OPCON was handed over to the U.S. immediately after the outbreak of the Korean War. Some conservatives in South Korea, concerned that the transfer will send the wrong signal to North Korea, want it delayed.
The ambassador recommended they approach the issue differently.
The right question is whether the transfer in 2012 will be the right step at the right time to strengthen the alliance, "not 'Is this going to do no harm?'," Stephens said.
"I think the progress we've made to date gives us great confidence that we can indeed achieve this shared goal of operational control transfer because it is the right thing for today's world," she said.
The ambassador urged North Korea to grant amnesty to the two American journalists detained there, and to treat this as a "humanitarian case."

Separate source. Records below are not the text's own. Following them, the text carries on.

Relaxed structures: Pd6AlSb

In Pd6AlSb, every Sb atom was replaced by Sn, Pb or Bi. Each began in the structure of Pd6AlSb, and the atoms and the lattice relaxed within its symmetry.

Pd6AlSb (Amm2), relaxed in PBEsol:
{"group": "Amm2", "cell": {"a": 7.822, "b": 5.544, "c": 16.646}, "sites": [["Al", "2a", 0, 0, 0.4985], ["Al", "2a", 0, 0, 0.8371], ["Al", "2b", 0.5, 0, 0.4979], ["Pd", "2a", 0, 0, 0.3366], ["Pd", "2a", 0, 0, 0.6664], ["Pd", "2a", 0, 0, 0.9971], ["Pd", "2b", 0.5, 0, 0.0004], ["Pd", "2b", 0.5, 0, 0.3356], ["Pd", "2b", 0.5, 0, 0.664], ["Pd", "8f", 0.2446, 0.2468, 0.7516], ["Pd", "8f", 0.2468, 0.247, 0.4178], ["Pd", "8f", 0.2497, 0.2437, 0.5806], ["Sb", "2a", 0, 0, 0.1631], ["Sb", "2b", 0.5, 0, 0.1665], ["Sb", "2b", 0.5, 0, 0.8365]]}

Pd6AlSn (Amm2), relaxed in PBEsol:
{"group": "Amm2", "cell": {"a": 7.821, "b": 5.537, "c": 16.618}, "sites": [["Al", "2a", 0, 0, 0.4993], ["Al", "2a", 0, 0, 0.8352], ["Al", "2b", 0.5, 0, 0.4994], ["Pd", "2a", 0, 0, 0.3368], ["Pd", "2a", 0, 0, 0.665], ["Pd", "2a", 0, 0, 0.9977], ["Pd", "2b", 0.5, 0, 0.3373], ["Pd", "2b", 0.5, 0, 0.6642], ["Pd", "2b", 0.5, 0, 0.999], ["Pd", "8f", 0.2447, 0.2473, 0.7515], ["Pd", "8f", 0.2456, 0.2475, 0.4179], ["Pd", "8f", 0.2501, 0.2447, 0.5806], ["Sn", "2a", 0, 0, 0.1652], ["Sn", "2b", 0.5, 0, 0.1669], ["Sn", "2b", 0.5, 0, 0.8341]]}

Pd6AlPb (Amm2), relaxed in PBEsol:
{"group": "Amm2", "cell": {"a": 7.832, "b": 5.602, "c": 16.831}, "sites": [["Al", "2a", 0, 0, 0.4995], ["Al", "2a", 0, 0, 0.8367], ["Al", "2b", 0.5, 0, 0.4993], ["Pb", "2a", 0, 0, 0.1633], ["Pb", "2b", 0.5, 0, 0.1689], ["Pb", "2b", 0.5, 0, 0.8331], ["Pd", "2a", 0, 0, 0.3394], ["Pd", "2a", 0, 0, 0.6622], ["Pd", "2a", 0, 0, 0.996], ["Pd", "2b", 0.5, 0, 0.3402], ["Pd", "2b", 0.5, 0, 0.6631], ["Pd", "2b", 0.5, 0, 0.9984], ["Pd", "8f", 0.2381, 0.2448, 0.753], ["Pd", "8f", 0.2435, 0.2458, 0.4186], ["Pd", "8f", 0.2516, 0.241, 0.5783]]}

Pd6AlBi (Amm2), relaxed in PBEsol:
{"group": "Amm2", "cell": {"a": 7.854, "b": 5.619, "c": 16.874}, "sites": [["Al", "2a", 0, 0, 0.4991], ["Al", "2a", 0, 0, 0.8387], ["Al", "2b", 0.5, 0, 0.4972], ["Bi", "2a", 0, 0, 0.1612], ["Bi", "2b", 0.5, 0, 0.1686], ["Bi", "2b", 0.5, 0, 0.8351], ["Pd", "2a", 0, 0, 0.3397], ["Pd", "2a", 0, 0, 0.6629], ["Pd", "2a", 0, 0, 0.9956], ["Pd", "2b", 0.5, 0, 0.3386], ["Pd", "2b", 0.5, 0, 0.6634], ["Pd", "2b", 0.5, 0, 0.9994], ["Pd", "8f", 0.2369, 0.244, 0.7532], ["Pd", "8f", 0.2439, 0.245, 0.4187], ["Pd", "8f", 0.2521, 0.2391, 0.5782]]}
Relaxed structures: P-3m1 SnS2(0001) on P63mc GaN(0001)A

3 cells of SnS2(0001) on 4 of GaN(0001)A, with [01-10] along [11-20]; the film is strained by +0.3% and +0.3% in the plane and −0.1% along its normal. The learned potential PET-MAD placed the film on the substrate, for up to three pairs of terminations. DFT then relaxed up to 6 Å on each side of the interface, with the rest of the substrate held and the rest of the film rigid, and the same atoms of each slab alone.

The strained slab of P-3m1 SnS2(0001) alone (24 S and 12 Sn atoms), relaxed in r2SCAN+rVV10:
36
Lattice="6.3647 0 0 -3.1824 5.512 0 0 0 34.56" pbc="T T F"
S 2.412 1.468 6.944
S -0.769 3.304 6.942
S 2.413 5.143 6.944
Sn 0.292 1.468 8.403
Sn 3.475 3.305 8.403
Sn 0.291 5.143 8.403
S 4.534 1.468 9.862
S 1.351 3.306 9.863
S -1.83 5.142 9.863
S 2.411 1.466 12.859
S -0.771 3.303 12.859
S 2.411 5.14 12.859
Sn 0.288 1.466 14.32
Sn 3.47 3.304 14.32
Sn 0.288 5.141 14.32
S 4.529 1.466 15.78
S 1.346 3.303 15.78
S -1.836 5.141 15.78
S 2.411 1.466 18.781
S -0.771 3.303 18.781
S 2.411 5.14 18.781
Sn 0.288 1.466 20.242
Sn 3.47 3.304 20.242
Sn 0.288 5.141 20.242
S 4.529 1.466 21.702
S 1.346 3.303 21.702
S -1.836 5.141 21.702
S 2.409 1.472 24.697
S -0.774 3.309 24.697
S 2.409 5.147 24.697
Sn 0.288 1.473 26.157
Sn 3.47 3.311 26.157
Sn 0.288 5.148 26.157
S 4.529 1.473 27.617
S 1.347 3.31 27.617
S -1.836 5.148 27.617

The interface (36 Ga, 36 N, 24 S and 12 Sn atoms), relaxed in r2SCAN+rVV10:
108
Lattice="6.3647 0 0 -3.1824 5.512 0 0 0 60.48" pbc="T T F"
Ga 3.207 3.675 7.121
N 3.183 3.672 9.054
N 1.587 0.918 9.201
N 4.774 0.918 9.2
N -0.002 3.671 9.201
Ga -0.001 1.836 9.594
Ga 3.182 1.805 9.646
Ga -1.565 4.608 9.647
Ga 1.565 4.607 9.644
N 0.001 1.837 11.658
N 3.183 1.847 11.654
N -1.599 4.588 11.655
N 1.6 4.588 11.653
Ga 1.589 0.92 12.227
Ga 4.778 0.92 12.226
Ga 0.001 3.671 12.226
Ga 3.183 3.675 12.251
N 1.591 0.919 14.21
N 4.774 0.919 14.21
N 0 3.675 14.21
N 3.182 3.675 14.21
Ga 0 1.837 14.849
Ga 3.182 1.837 14.849
Ga -1.591 4.593 14.849
Ga 1.591 4.593 14.849
N 0 1.837 16.801
N 3.182 1.837 16.801
N -1.591 4.593 16.801
N 1.591 4.593 16.801
Ga 1.591 0.919 17.44
Ga 4.774 0.919 17.44
Ga 0 3.675 17.44
Ga 3.182 3.675 17.44
N 1.591 0.919 19.393
N 4.774 0.919 19.393
N 0 3.675 19.393
N 3.182 3.675 19.393
Ga 0 1.837 20.032
Ga 3.182 1.837 20.032
Ga -1.591 4.593 20.032
Ga 1.591 4.593 20.032
N 0 1.837 21.984
N 3.182 1.837 21.984
N -1.591 4.593 21.984
N 1.591 4.593 21.984
Ga 1.591 0.919 22.623
Ga 4.774 0.919 22.623
Ga 0 3.675 22.623
Ga 3.182 3.675 22.623
N 1.591 0.919 24.576
N 4.774 0.919 24.576
N 0 3.675 24.576
N 3.182 3.675 24.576
Ga 0 1.837 25.215
Ga 3.182 1.837 25.215
Ga -1.591 4.593 25.215
Ga 1.591 4.593 25.215
N 3.192 1.815 27.167
N 0.011 1.856 27.167
N -1.616 4.593 27.167
N 1.59 4.592 27.156
Ga 1.589 0.917 27.754
Ga 4.802 0.898 27.826
Ga 0.001 3.71 27.827
Ga 3.149 3.657 27.826
N 4.855 0.97 29.746
N 3.185 3.571 29.746
N -0.092 3.719 29.747
N 1.588 0.916 29.786
Ga 3.242 1.764 30.224
Ga 0.027 1.925 30.226
Ga -1.687 4.572 30.224
S 3.609 1.015 32.689
S 0.468 2.611 32.689
S -2.526 4.602 32.689
Sn 1.577 4.58 34.138
Sn 4.759 2.741 34.228
Sn 1.577 0.904 34.257
S 5.809 0.901 35.655
S 2.642 2.753 35.655
S -0.538 4.571 35.655
S 3.697 0.901 38.669
S 0.515 2.739 38.669
S 3.697 4.576 38.669
Sn 1.574 0.902 40.13
Sn 4.756 2.74 40.13
Sn 1.574 4.577 40.13
S 5.815 0.902 41.59
S 2.632 2.739 41.59
S -0.55 4.577 41.59
S 3.697 0.901 44.592
S 0.515 2.739 44.592
S 3.697 4.576 44.592
Sn 1.574 0.902 46.052
Sn 4.756 2.74 46.052
Sn 1.574 4.577 46.052
S 5.815 0.902 47.513
S 2.632 2.739 47.513
S -0.55 4.577 47.513
S 3.695 0.908 50.508
S 0.512 2.745 50.508
S 3.695 4.582 50.508
Sn 1.574 0.909 51.967
Sn 4.756 2.746 51.967
Sn 1.574 4.584 51.967
S 5.815 0.909 53.428
S 2.633 2.746 53.428
S -0.55 4.583 53.428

The two female reporters from Current TV, a San Francisco-based Web media outlet, were arrested in March near the North Korean border with China while doing a story on North Korean defectors. The North last month sentenced them to 12 years of hard labor for entering the country illegally and for unspecified "hostile acts."
One of the reporters, Laura Ling, telephoned her sister in California on Thursday and said they did commit a crime and that a government pardon is their only hope for freedom.
"They have gone through the court system and we would like to see an amnesty and their immediate release. I hope they (the North Korean government) will listen to the appeals of our government that they treat this as a humanitarian case," Stephens said.
She would not go into details about the U.S. efforts to win their release, amid reports that Washington may send a high-level envoy to Pyongyang.